AFAR

Where the Quiet Things Are

For the fifth time in an hour, Vili Črv, a former member of the Slovenian Olympic cross-country ski team and sometime hiking guide in Slovenia’s Triglav National Park, apologizes for the weather. As if the low clouds and mist are within his control. “If it were clear,” he tells me, “you would be able to see the Alps.”

“What about those?” I ask, pointing to a range of snow-capped peaks. They look impressive to me.

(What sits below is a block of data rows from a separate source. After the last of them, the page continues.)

Relaxed structures from a DFT study of Sn substituting for Ni at the Σ3 (112)[1-10] symmetric tilt grain boundary in CsCl-type NiAl

They can include metastable forms and reference structures, such as a clean host or a free molecule. Learned potentials proposed many of the starting structures, and made any amorphous part.

A slab (Al88Ni87Sn), relaxed in r2SCAN with the first 24 atoms held:
176
Lattice="8.0999 4.9602 0 -8.0999 4.9602 0 0 0 37.57" pbc="T T F"
Al -3.037 2.486 18.064
Al 1.013 2.486 18.064
Ni -7.087 4.933 18.107
Ni -3.037 4.933 18.107
Ni 1.013 4.933 18.107
Ni 5.063 4.933 18.107
Al -3.037 7.446 18.064
Al 1.013 7.446 18.064
Al -1.012 0.849 19.371
Ni -5.062 3.335 19.375
Ni -1.012 3.335 19.375
Ni 3.038 3.335 19.375
Al -5.062 5.809 19.371
Al -1.012 5.809 19.371
Al 3.038 5.809 19.371
Ni -1.012 8.295 19.375
Ni -7.087 4.955 20.629
Ni -3.037 4.955 20.629
Ni 1.013 4.955 20.629
Ni 5.063 4.955 20.629
Al -3.037 2.508 20.678
Al 1.013 2.507 20.678
Al -3.037 7.468 20.678
Al 1.013 7.468 20.678
Sn -1.017 6.01 5.052
Al -3.046 4.105 6.463
Al 1.014 4.105 6.463
Al 5.09 4.078 6.473
Al 0.98 9.039 6.473
Ni 1.003 1.563 6.639
Ni -3.008 6.541 6.589
Ni 0.977 6.542 6.588
Ni 5.066 6.523 6.639
Al -1.015 2.481 7.493
Al 3.037 2.473 7.482
Al 3.033 7.434 7.482
Ni -5.071 4.974 7.602
Ni 3.04 4.974 7.603
Ni 7.084 4.989 7.628
Al -1.015 7.459 7.597
Ni -1.016 4.958 7.669
Al 1.015 0.808 8.832
Ni -3.04 3.293 8.778
Ni 1.012 3.293 8.778
Ni 5.042 3.296 8.8
Al -3.045 5.774 8.82
Al 1.016 5.774 8.819
Al 5.056 5.768 8.832
Ni 1.03 8.256 8.8
Ni -1.013 1.67 9.938
Al -5.057 4.144 9.93
Al -1.014 4.134 9.947
Al 3.029 4.145 9.93
Ni -5.067 6.64 9.942
Ni 3.04 6.64 9.942
Al -1.014 9.096 9.94
Ni -1.014 6.626 9.976
Al -3.038 2.469 11.124
Al 1.011 2.47 11.124
Ni -7.085 4.938 11.141
Ni -3.041 4.94 11.143
Ni 1.015 4.94 11.142
Ni 5.058 4.938 11.142
Al -3.042 7.428 11.132
Al 1.015 7.428 11.132
Al -1.013 0.82 12.286
Ni -5.059 3.3 12.274
Ni -1.014 3.29 12.27
Ni 3.033 3.3 12.274
Al -5.063 5.786 12.288
Al -1.013 5.78 12.3
Al 3.037 5.786 12.289
Ni -1.013 8.251 12.276
Ni 1.011 1.66 13.473
Al -3.036 4.135 13.464
Al 1.011 4.136 13.464
Al 5.06 4.135 13.463
Ni -3.041 6.622 13.483
Ni 1.016 6.622 13.483
Ni 5.064 6.62 13.473
Al 1.014 9.095 13.463
Al -1.012 2.48 14.642
Al 3.035 2.484 14.642
Ni -5.062 4.969 14.626
Ni -1.012 4.966 14.631
Ni 3.037 4.969 14.627
Ni 7.088 4.961 14.619
Al -1.012 7.441 14.643
Al 3.041 7.444 14.641
Al 1.01 0.829 15.803
Ni -3.035 3.325 15.79
Ni 1.012 3.325 15.789
Ni 5.061 3.326 15.789
Al -3.038 5.789 15.807
Al 1.013 5.789 15.807
Al 5.064 5.789 15.803
Ni 1.015 8.286 15.788
Ni -1.012 1.652 17.02
Al -5.062 4.142 16.984
Al -1.012 4.14 16.985
Al 3.038 4.142 16.984
Ni -5.063 6.612 17.016
Ni -1.013 6.611 17.018
Ni 3.038 6.612 17.016
Al -1.012 9.102 16.982
Ni -1.012 1.669 21.73
Ni -5.06 6.626 21.722
Ni -1.012 6.629 21.723
Ni 3.036 6.626 21.721
Al -5.061 4.158 21.757
Al -1.012 4.16 21.762
Al 3.037 4.157 21.756
Al -1.012 9.12 21.756
Al 1.015 0.848 22.931
Al -3.035 5.807 22.935
Al 1.01 5.807 22.935
Al 5.061 5.808 22.931
Ni -3.036 3.344 22.962
Ni 1.012 3.344 22.962
Ni 5.064 3.345 22.952
Ni 1.012 8.305 22.952
Al -1.012 2.507 24.105
Al 3.043 2.496 24.085
Ni -5.058 4.981 24.107
Ni -1.012 4.991 24.119
Ni 3.034 4.981 24.107
Ni 7.088 4.992 24.103
Al -1.012 7.462 24.091
Al 3.033 7.456 24.085
Ni 1.021 1.686 25.262
Al -3.033 4.164 25.297
Al 1.009 4.164 25.297
Al 5.065 4.163 25.279
Ni -3.031 6.642 25.274
Ni 1.006 6.641 25.274
Ni 5.054 6.646 25.262
Al 1.01 9.123 25.279
Al -1.013 0.854 26.425
Ni -5.07 3.295 26.419
Ni 3.045 3.295 26.419
Al -5.053 5.791 26.432
Al 3.028 5.791 26.431
Ni -1.013 8.276 26.433
Ni -1.012 3.329 26.471
Al -1.013 5.808 26.458
Al -3.042 2.508 27.62
Al 1.016 2.508 27.62
Ni -7.089 5.005 27.608
Ni 5.064 5.005 27.608
Al -3.029 7.471 27.633
Al 1.003 7.471 27.633
Ni -3.026 5.005 27.656
Ni 1.001 5.006 27.655
Ni -1.013 1.687 28.75
Al -5.079 4.124 28.716
Al 3.052 4.124 28.717
Ni -5.054 6.604 28.749
Ni 3.028 6.604 28.748
Al -1.013 9.132 28.721
Al -1.013 4.177 28.85
Ni -1.013 6.638 28.815
Ni -3.068 3.307 29.927
Ni 1.04 3.307 29.928
Ni 5.061 3.322 29.981
Ni 1.01 8.282 29.982
Al 1.034 0.829 30.053
Al -3.002 5.769 30.064
Al 0.976 5.769 30.063
Al 5.039 5.789 30.053
Ni -5.029 4.874 30.903
Ni 3.002 4.874 30.903
Ni 7.086 4.992 30.912
Al -1.014 2.508 31.008
Al -1.015 7.596 31.028
Al 3.045 2.439 31.066
Al 3.027 7.399 31.066

A slab (Al88Ni87Sn), relaxed in r2SCAN with the first 24 atoms held:
176
Lattice="8.0999 4.9602 0 -8.0999 4.9602 0 0 0 37.57" pbc="T T F"
Al -3.037 2.486 18.064
Al 1.013 2.486 18.064
Ni -7.087 4.933 18.107
Ni -3.037 4.933 18.107
Ni 1.013 4.933 18.107
Ni 5.063 4.933 18.107
Al -3.037 7.446 18.064
Al 1.013 7.446 18.064
Al -1.012 0.849 19.371
Ni -5.062 3.335 19.375
Ni -1.012 3.335 19.375
Ni 3.038 3.335 19.375
Al -5.062 5.809 19.371
Al -1.012 5.809 19.371
Al 3.038 5.809 19.371
Ni -1.012 8.295 19.375
Ni -7.087 4.955 20.629
Ni -3.037 4.955 20.629
Ni 1.013 4.955 20.629
Ni 5.063 4.955 20.629
Al -3.037 2.508 20.678
Al 1.013 2.507 20.678
Al -3.037 7.468 20.678
Al 1.013 7.468 20.678
Sn 3.036 5.79 5.202
Al -3.058 4.125 6.499
Al 1.025 4.128 6.508
Al 5.047 4.128 6.507
Al 1.03 9.084 6.498
Ni 0.999 6.572 6.567
Ni 5.073 6.573 6.567
Ni 1.035 1.608 6.678
Ni -3.062 6.568 6.678
Al -1.016 2.498 7.51
Al -1.011 7.458 7.509
Al 3.037 2.49 7.564
Ni -1.003 5.005 7.607
Ni 7.075 5.006 7.606
Al 3.036 7.419 7.563
Ni -5.065 4.983 7.653
Ni -3.052 3.272 8.799
Ni 0.974 3.272 8.812
Ni 5.1 3.272 8.811
Al 1.051 5.762 8.786
Al 5.024 5.762 8.786
Ni 1.026 8.232 8.799
Al 1.003 0.794 8.851
Al -3.029 5.755 8.851
Ni -1.022 1.678 9.943
Al -1.023 4.144 9.932
Al 3.038 4.149 9.88
Ni -1.002 6.639 9.942
Al -1.002 9.105 9.933
Al -5.063 4.142 9.953
Ni -5.062 6.639 9.953
Ni 3.038 6.644 9.995
Al -3.034 2.469 11.137
Al 1.006 2.466 11.137
Ni 1.017 4.942 11.097
Ni 5.059 4.942 11.096
Al -3.03 7.426 11.136
Al 1.009 7.43 11.137
Ni -7.087 4.938 11.158
Ni -3.038 4.939 11.157
Al -1.021 0.823 12.287
Ni -5.062 3.285 12.282
Ni -1.013 3.3 12.279
Ni 3.038 3.295 12.252
Al -5.062 5.785 12.297
Al -1.003 5.784 12.287
Al 3.038 5.772 12.297
Ni -1.012 8.26 12.279
Al 1.017 4.138 13.45
Al 5.059 4.138 13.45
Ni 1.008 1.661 13.481
Al -3.035 4.134 13.47
Ni -3.032 6.621 13.481
Ni 1.016 6.62 13.484
Ni 5.06 6.62 13.485
Al 1.011 9.095 13.47
Al -1.013 2.485 14.643
Al 3.038 2.482 14.635
Ni -5.062 4.961 14.623
Ni -1.006 4.969 14.621
Ni 3.038 4.963 14.627
Ni 7.083 4.969 14.622
Al -1.011 7.444 14.643
Al 3.038 7.44 14.648
Al 1.013 0.829 15.805
Ni -3.036 3.327 15.794
Ni 1.016 3.325 15.784
Ni 5.061 3.325 15.784
Al -3.037 5.789 15.805
Al 1.013 5.789 15.806
Al 5.062 5.788 15.806
Ni 1.013 8.288 15.794
Ni -1.013 1.651 17.016
Al -5.062 4.143 16.984
Al -1.011 4.142 16.983
Al 3.038 4.14 16.984
Ni -5.062 6.613 17.018
Ni -1.012 6.611 17.016
Ni 3.038 6.611 17.018
Al -1.013 9.102 16.983
Ni -1.012 1.668 21.724
Ni -5.062 6.629 21.724
Ni -1.012 6.629 21.724
Ni 3.038 6.629 21.724
Al -5.062 4.16 21.757
Al -1.012 4.16 21.757
Al 3.038 4.16 21.758
Al -1.012 9.12 21.757
Al 1.013 0.85 22.934
Al -3.037 5.81 22.934
Al 1.013 5.81 22.933
Al 5.063 5.81 22.933
Ni -3.037 3.347 22.957
Ni 1.013 3.347 22.957
Ni 5.063 3.347 22.957
Ni 1.013 8.307 22.957
Al -1.012 2.503 24.09
Al 3.038 2.503 24.09
Ni -5.061 4.99 24.106
Ni -1.012 4.99 24.106
Ni 3.038 4.99 24.107
Ni 7.088 4.99 24.106
Al -1.012 7.463 24.09
Al 3.038 7.464 24.09
Ni 1.013 1.689 25.273
Al -3.037 4.168 25.287
Al 1.013 4.168 25.287
Al 5.063 4.168 25.287
Ni -3.037 6.649 25.273
Ni 1.013 6.649 25.272
Ni 5.063 6.649 25.272
Al 1.013 9.128 25.287
Al -1.012 0.848 26.434
Ni -5.062 3.313 26.432
Ni -1.012 3.313 26.432
Ni 3.038 3.313 26.432
Al -5.062 5.808 26.435
Al -1.012 5.808 26.434
Al 3.038 5.808 26.435
Ni -1.012 8.273 26.432
Al -3.037 2.52 27.634
Al 1.012 2.52 27.634
Ni -7.087 5.018 27.627
Ni -3.037 5.018 27.627
Ni 1.013 5.018 27.627
Ni 5.063 5.018 27.627
Al -3.037 7.481 27.635
Al 1.013 7.48 27.634
Al -5.063 4.144 28.731
Al -1.013 4.144 28.731
Al 3.037 4.144 28.731
Al -1.013 9.104 28.731
Ni -1.013 1.664 28.765
Ni -5.063 6.625 28.765
Ni -1.012 6.624 28.765
Ni 3.038 6.625 28.765
Ni -3.039 3.357 29.968
Ni 1.011 3.357 29.968
Ni 5.061 3.357 29.968
Ni 1.011 8.318 29.968
Al 1.012 0.856 30.069
Al -3.038 5.816 30.069
Al 1.012 5.816 30.069
Al 5.062 5.816 30.069
Ni -5.063 4.912 30.919
Ni -1.013 4.913 30.919
Ni 3.037 4.913 30.919
Ni 7.087 4.912 30.919
Al -1.013 2.481 31.068
Al 3.037 2.481 31.068
Al -1.013 7.441 31.068
Al 3.037 7.441 31.068

A slab (Al88Ni87Sn), relaxed in r2SCAN with the first 24 atoms held:
176
Lattice="8.0999 4.9602 0 -8.0999 4.9602 0 0 0 37.57" pbc="T T F"
Al -3.037 2.486 18.064
Al 1.013 2.486 18.064
Ni -7.087 4.933 18.107
Ni -3.037 4.933 18.107
Ni 1.013 4.933 18.107
Ni 5.063 4.933 18.107
Al -3.037 7.446 18.064
Al 1.013 7.446 18.064
Al -1.012 0.849 19.371
Ni -5.062 3.335 19.375
Ni -1.012 3.335 19.375
Ni 3.038 3.335 19.375
Al -5.062 5.809 19.371
Al -1.012 5.809 19.371
Al 3.038 5.809 19.371
Ni -1.012 8.295 19.375
Ni -7.087 4.955 20.629
Ni -3.037 4.955 20.629
Ni 1.013 4.955 20.629
Ni 5.063 4.955 20.629
Al -3.037 2.508 20.678
Al 1.013 2.507 20.678
Al -3.037 7.468 20.678
Al 1.013 7.468 20.678
Al -3.041 4.1 6.502
Al 1.009 4.1 6.502
Al 5.059 4.101 6.502
Al 1.009 9.061 6.502
Ni 1.009 1.571 6.65
Ni -3.041 6.531 6.65
Ni 1.009 6.531 6.65
Ni 5.059 6.532 6.65
Al -1.015 2.477 7.5
Al 3.035 2.477 7.5
Al -1.015 7.437 7.5
Al 3.035 7.437 7.5
Ni -5.066 4.979 7.603
Ni -1.016 4.979 7.603
Ni 3.034 4.979 7.603
Ni 7.084 4.979 7.603
Al 1.01 0.804 8.839
Ni -3.039 3.285 8.803
Ni 1.011 3.284 8.803
Ni 5.061 3.284 8.803
Al -3.04 5.765 8.838
Al 1.01 5.765 8.838
Al 5.06 5.765 8.839
Ni 1.011 8.245 8.804
Ni -1.014 1.68 9.945
Al -5.064 4.144 9.934
Al -1.014 4.144 9.934
Al 3.036 4.144 9.934
Ni -5.064 6.64 9.945
Ni -1.014 6.64 9.945
Ni 3.036 6.64 9.945
Al -1.014 9.104 9.934
Al -3.039 2.47 11.134
Al 1.011 2.47 11.134
Ni -7.088 4.941 11.143
Ni -3.038 4.941 11.143
Ni 1.012 4.941 11.143
Ni 5.061 4.941 11.143
Al -3.039 7.43 11.134
Al 1.011 7.43 11.134
Al -1.013 0.828 12.291
Ni -5.063 3.301 12.278
Ni -1.013 3.301 12.278
Ni 3.037 3.301 12.278
Al -5.063 5.788 12.291
Al -1.013 5.788 12.291
Al 3.037 5.788 12.291
Ni -1.013 8.261 12.278
Ni 1.012 1.663 13.48
Al -3.038 4.138 13.464
Al 1.012 4.138 13.464
Al 5.062 4.138 13.464
Ni -3.038 6.623 13.48
Ni 1.012 6.623 13.48
Ni 5.062 6.624 13.48
Al 1.012 9.098 13.465
Al -1.012 2.483 14.644
Al 3.038 2.483 14.644
Ni -5.062 4.966 14.626
Ni -1.012 4.967 14.627
Ni 3.038 4.966 14.627
Ni 7.088 4.967 14.628
Al -1.012 7.443 14.644
Al 3.038 7.443 14.644
Al 1.013 0.83 15.806
Ni -3.037 3.326 15.788
Ni 1.013 3.326 15.788
Ni 5.063 3.326 15.788
Al -3.037 5.79 15.806
Al 1.012 5.79 15.806
Al 5.062 5.79 15.806
Ni 1.013 8.287 15.788
Ni -1.012 1.651 17.017
Al -5.062 4.141 16.985
Al -1.012 4.141 16.985
Al 3.038 4.141 16.985
Ni -5.062 6.611 17.018
Ni -1.012 6.612 17.017
Ni 3.037 6.612 17.018
Al -1.012 9.101 16.985
Ni -1.012 1.671 21.726
Ni -5.064 6.625 21.724
Ni -1.012 6.629 21.719
Ni 3.041 6.625 21.725
Al -5.061 4.156 21.756
Al -1.012 4.158 21.756
Al 3.037 4.156 21.755
Al -1.012 9.122 21.765
Al 1.007 0.845 22.941
Al -3.037 5.805 22.93
Al 1.013 5.806 22.93
Al 5.069 5.806 22.941
Ni -3.031 3.343 22.954
Ni 1.008 3.343 22.954
Ni 5.059 3.342 22.958
Ni 1.018 8.302 22.959
Al -1.012 2.496 24.107
Al 3.032 2.493 24.09
Ni -5.059 4.978 24.1
Ni -1.012 4.985 24.103
Ni 3.036 4.978 24.099
Ni 7.088 4.976 24.138
Al -1.012 7.458 24.085
Al 3.044 7.453 24.089
Ni 1.012 1.678 25.29
Al -3.031 4.153 25.284
Al 1.007 4.153 25.284
Al 5.055 4.16 25.29
Ni -3.041 6.634 25.263
Ni 1.017 6.634 25.263
Ni 5.064 6.638 25.291
Al 1.022 9.12 25.29
Ni -5.047 3.29 26.431
Ni 3.023 3.29 26.43
Al -5.055 5.784 26.431
Al -1.012 5.804 26.427
Al 3.031 5.784 26.43
Ni -1.012 8.275 26.42
Al -1.012 0.852 26.456
Ni -1.012 3.321 26.473
Ni -7.074 5.004 27.643
Ni -3.013 4.991 27.617
Ni 0.99 4.992 27.617
Ni 5.051 5.004 27.642
Al -3.045 7.47 27.609
Al 1.021 7.47 27.609
Al -3.028 2.508 27.66
Al 1.004 2.509 27.66
Al -5.047 4.115 28.734
Al 3.023 4.115 28.734
Ni -5.057 6.597 28.744
Ni 3.034 6.597 28.744
Ni -1.012 6.67 28.715
Al -1.012 9.118 28.708
Ni -1.012 1.694 28.809
Al -1.012 4.171 28.833
Ni 5.078 3.32 29.946
Ni 0.997 8.281 29.947
Ni -3.01 3.345 30.009
Ni 0.984 3.345 30.011
Al -3.032 5.81 29.987
Al 1.007 5.81 29.986
Al 1.032 0.819 30.078
Al 5.043 5.779 30.077
Ni 7.087 4.843 30.92
Ni -5.028 4.894 30.91
Ni 3.003 4.894 30.91
Al 3.053 2.458 31.052
Al -1.012 7.44 31.059
Al 3.022 7.418 31.052
Al -1.014 2.241 31.156
Sn -1.011 4.754 31.89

Črv shakes his head. If it were sunny, I’d be able to spot Mount Triglav, which, although a relatively modest 9,396 feet, is so dear to residents of this Central European country that it is featured on the flag. But it isn’t sunny: My nine days on the 167-mile Juliana Trail, a loop that takes travelers along the edge of the park and the foothills of the Julian Alps in the northwestern part of the country, fall smack in the middle of soggy spring.

I could feel badly about this, as črv does, but why? The low, flat sky creates a kind of intimacy, a coziness that forces me to look at what’s close—the beech leaves fluorescent against the pewter horizon, the reds and blues of a painted wayside shrine. A moss-covered wooden waterwheel whirls faster in the wetness. A yellow-spotted fire salamander, typically seen only at night, peers up at me from the woodland floor. Best of all, on this first day of my trip, I have the trail to myself.

The same is true when I arrive in Kranjska. I am the only diner at Kosobrin, a homey log-cabin restaurant and guesthouse, so Miha Samotorčan, 27, who owns Kosobrin with his mother Mojca, acts as my personal chef. He seats me by the fire and brings a charcuterie assortment on a wooden cutting board. There are slices of his own cured sausages; mild, sweet cheese made by a friend; dried figs, pear jam, and freeze-dried raspberries, all from last summer’s harvest; plus a basket of homemade bread. He follows up with pork shoulder draped over coarsely chopped, sautéed potatoes. He then insists I try two desserts: a cheese dumpling, the dough rolled thin enough to see through, and strudel filled with local blueberries. In this case, I’m delighted to exceed my limits.